What harm is done if someone steals your work? Primarily, you lose money because they should have paid you and didn't. For a court to value your losses, you'll have to show that you have a reasonable expectation of selling your work (maybe a history of sales?), and be able to prove that your work has a certain value in the marketplace. Some jurisdictions also have "statutory damages" whereby you don't have to prove actual financial loss, but the court calculates damages in accordance with what the statute says. Either way, if your work is valuable, and someone infringes your copyright, you can sue them. (In the U.S., you can only sue if you have registered your copyright.) Then probably, after spending tens of thousands of dollars on legal fees, you'll be awarded damages, feel vindicated against the miscreant infringer, and resent your lawyer for charging you that much.
In a more common scenario, artists are still developing their careers and have not yet earned significant amounts from sales/licensing/etc of their work. In such a case, the artist might want to consider the positive value in someone stealing their work. It isn't nice. It isn't fair. But it's a good sign that at least someone values it. If they stole it for their private use, the artist hasn't lost very much financially. If they stole it and sold it, then there is an opportunity to see how the sales went. If the thief made a lot of money from selling the infringed work then the work now has a demonstrable value, and the artist will probably be very successful in an infringement action (lawsuit). If the thief stole it, tried to sell it, and couldn't - then the artist might want to take a hard look at how much damage has really been done. Probably got some free advertising in the process.

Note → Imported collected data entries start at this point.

DFT results

Compound; Case; Method; Remark; Result
B in place of Al paired with O in place of N at the 180° domain wall on (10-10) in wurtzite AlN; the zigzag inversion boundary IDB*, charge +1, defect at (0.333, 0.667, 0) and (-0.333, 0.333, 0) of the non-polar parent's cell, one defect per 93 Å² of wall, wall moving held flat; PBEsol on r²SCAN+rVV10 geometries; "not checked against measurements; uncorrected for its images' field, which can attract the wall"; "overall barrier to wall passage through the defect, lower-barrier direction 3.357 eV; overall barrier to wall passage through the defect, higher-barrier direction 3.476 eV"
a vacancy of Al paired with O in place of N at the 180° domain wall on (21-30) in wurtzite AlN; an IDB* with a kink every 2½ cells, whose step moves those kinks, charge -2, defect at (0.333, 0.667, 0) and (0.333, 0.667, -0.5) of the non-polar parent's cell, one defect per 82 Å² of wall; PBEsol on r²SCAN+rVV10 geometries; "not checked against measurements; the defect partly reverses its neighbours; a well on the path isn't counted; uncorrected for its images' field, which can attract the wall"; "overall barrier to wall passage through the defect, lower-barrier direction 1.340 eV; overall barrier to wall passage through the defect, higher-barrier direction 2.051 eV"
vacancy of Pb at the head-to-tail 90° domain wall on (101) in tetragonal PbTiO3; charge state -2, defect at fractional coordinates (0, 0, 0) of the nonpolar parent cell, one defect per 89 Å² of domain wall; PBEsol on r²SCAN+rVV10 geometries; "not checked against measurements; the periodic cell distorts the wall's potential step; uncorrected for its images' field, which can attract the wall; a lower bound"; "overall barrier to wall passage through the defect, lower-barrier direction 0.151 eV; overall barrier to wall passage through the defect, higher-barrier direction 0.229 eV"
Al-site Mg paired with Al-site Hf at the (11-20) 180° domain boundary in AlN (wurtzite); armchair inversion domain wall kept flat as it moves, net defect charge 0, positions (0.333, 0.667, 0) and (-0.667, -0.333, 0) in the non-polar parent unit cell, 107 Å² of wall per defect pair; r²SCAN+rVV10; not checked against measurements; "overall barrier to wall passage through the defect, lower-barrier direction 2.120 eV; overall barrier to wall passage through the defect, higher-barrier direction 2.120 eV; E_b of the pristine domain wall (same wall area) 2.042 eV"
Si-for-Hf substitution at the (110)-plane 180° ferroelectric domain wall in o-phase (Pca2_1) Hf0.5Zr0.5O2; with the tetragonal pattern reversed and the polar layers in register, cations ordered in planes that alternate along c, charge 0, defect at (0, 0, 0) of the non-polar parent's cell, one defect per 74 Å² of wall, wall moving with oxygen crossing the cation plane; LDA on r²SCAN+rVV10 geometries; "not checked against measurements; depends on the cell's width"; "overall barrier to wall passage through the defect, lower-barrier direction 0.715 eV; overall barrier to wall passage through the defect, higher-barrier direction 0.870 eV; E_b of the pristine domain wall (same wall area) 0.257 eV"
La in place of Hf at the 180° domain wall on (100) in polar orthorhombic (Pca21) HfO2; with the tetragonal pattern kept and the polar layers in register, charge -1, defect at (0, 0, 0) of the non-polar parent's cell, one defect per 51 Å² of wall, wall moving with oxygen staying in its cation tetrahedron; PBEsol on r²SCAN+rVV10 geometries; "not checked against measurements; the wall slides freely from some places; the fixed cell favours places midway through a step; depends on the cell's width; uncorrected for its images' field, which can attract the wall"; "overall barrier to wall passage through the defect, lower-barrier direction 0.485 eV; overall barrier to wall passage through the defect, higher-barrier direction 0.492 eV"
Bi_Pb defect at a head-to-tail 90° (101) domain wall in tetragonal PbTiO3; charge state +1, defect at fractional coordinates (0, 0, 0) of the nonpolar parent cell, one defect per 89 Å² of domain wall; PBEsol on r²SCAN+rVV10 geometries; "not checked against measurements; the periodic cell distorts the wall's potential step; uncorrected for its images' field, which can attract the wall; a lower bound"; "overall barrier to wall passage through the defect, lower-barrier direction 0.258 eV; overall barrier to wall passage through the defect, higher-barrier direction 0.328 eV"
Mg in place of Ga paired with Hf in place of Ga at the 180° domain wall on (10-10) in wurtzite GaN; the zigzag inversion boundary IDB*, charge 0, defect at (0.333, 0.667, 0) and (-0.667, -0.333, 0) of the non-polar parent's cell, one defect per 99 Å² of wall, wall moving held flat; r²SCAN+rVV10; not checked against measurements; "overall barrier to wall passage through the defect, lower-barrier direction 3.599 eV; overall barrier to wall passage through the defect, higher-barrier direction 3.684 eV; E_b of the pristine domain wall (same wall area) 3.439 eV"
Gd-on-Hf substitutional defect at a head-to-tail 90° domain wall parallel to (011) in polar o-phase (Pca21) HfO2; b↔c twin (a,c,b), q = -1, defect at (0, 0, 0) of nonpolar parent cell, DW area 74 Å²/defect, O stays in its cation tetrahedron on DW motion; r²SCAN on r²SCAN+rVV10 geometries; "not checked against measurements; the periodic cell distorts the wall's potential step; the wall slides freely from some places; uncorrected for its images' field, which can attract the wall"; "overall barrier to wall passage through the defect, lower-barrier direction 0.251 eV; overall barrier to wall passage through the defect, higher-barrier direction 0.289 eV"
V_Ga–O_N defect pair at the 180° domain wall on the (21-30) plane of wurtzite GaN; IDB* with kinks 2.5 u.c. apart, migration step = shift of the existing kinks, q = -2, r_1 = (0.333, 0.667, 0), r_2 = (-0.333, 0.333, 0) (fractional, nonpolar parent cell), A_wall = 87 Å² per defect; r²SCAN+rVV10; "not checked against measurements; uncorrected for its images' field, which can attract the wall"; "overall barrier to wall passage through the defect, lower-barrier direction 1.791 eV; overall barrier to wall passage through the defect, higher-barrier direction 1.905 eV"
Y in place of Hf paired with a vacancy of O at the 180° domain wall on (100) in polar orthorhombic (Pca21) HfO2; with the tetragonal pattern kept and the polar layers in register, charge +1, defect at (0, 0, 0) and (0.25, -0.25, -0.25) of the non-polar parent's cell, 3-fold O site, one defect per 51 Å² of wall, wall moving with oxygen staying in its cation tetrahedron; LDA on r²SCAN+rVV10 geometries; "not checked against measurements; the wall slides freely from some places; the fixed cell favours places midway through a step; depends on the cell's width; uncorrected for its images' field, which can attract the wall"; "overall barrier to wall passage through the defect, lower-barrier direction 0.790 eV; overall barrier to wall passage through the defect, higher-barrier direction 1.029 eV"
B in place of Al paired with Sc in place of Al at the 180° domain wall on (10-10) in wurtzite AlN; the zigzag inversion boundary IDB*, charge 0, defect at (0.333, 0.667, 0) and (-0.667, -0.333, 0) of the non-polar parent's cell, one defect per 93 Å² of wall, wall moving held flat; r²SCAN on r²SCAN+rVV10 geometries; not checked against measurements; "overall barrier to wall passage through the defect, lower-barrier direction 3.306 eV; overall barrier to wall passage through the defect, higher-barrier direction 3.306 eV; E_b of the pristine domain wall (same wall area) 3.110 eV"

In short, litigation can be very expensive, especially in the U.S. It is also unpredictable, even if you think you're completely right. If someone infringes your work, and it is valuable, you can always sue (if it's a financially reasonable gamble to do so). The only way to guarantee that your work won't be infringed is to not display it in a place and in a way that it can be copied. But that might mean depriving yourself of the publicity, etc that displaying it, say, on the internet, would afford. Warning people about the law is pretty much useless. Warnings don't frighten off thieves. They do often annoy the innocent, who just want to look at the work and not read a bunch of threatening legal stuff or squint past a big honkin' watermark.
So I recommend not putting anything extremely valuable where someone can steal it. And don't worry too much about what happens to the work that you do display on the internet, because a "thief" might well be doing you as much good as harm.
Just my thoughts. You should always consult an experienced copyright lawyer if you have a business where copyrighted works are a significant asset.
Oh, and these pictures? They have no connection whatsoever with the words you've just read. They're just here. Available for you to look at and enjoy. And it's the internet, after all, right? So steal them. Go ahead. Make my day.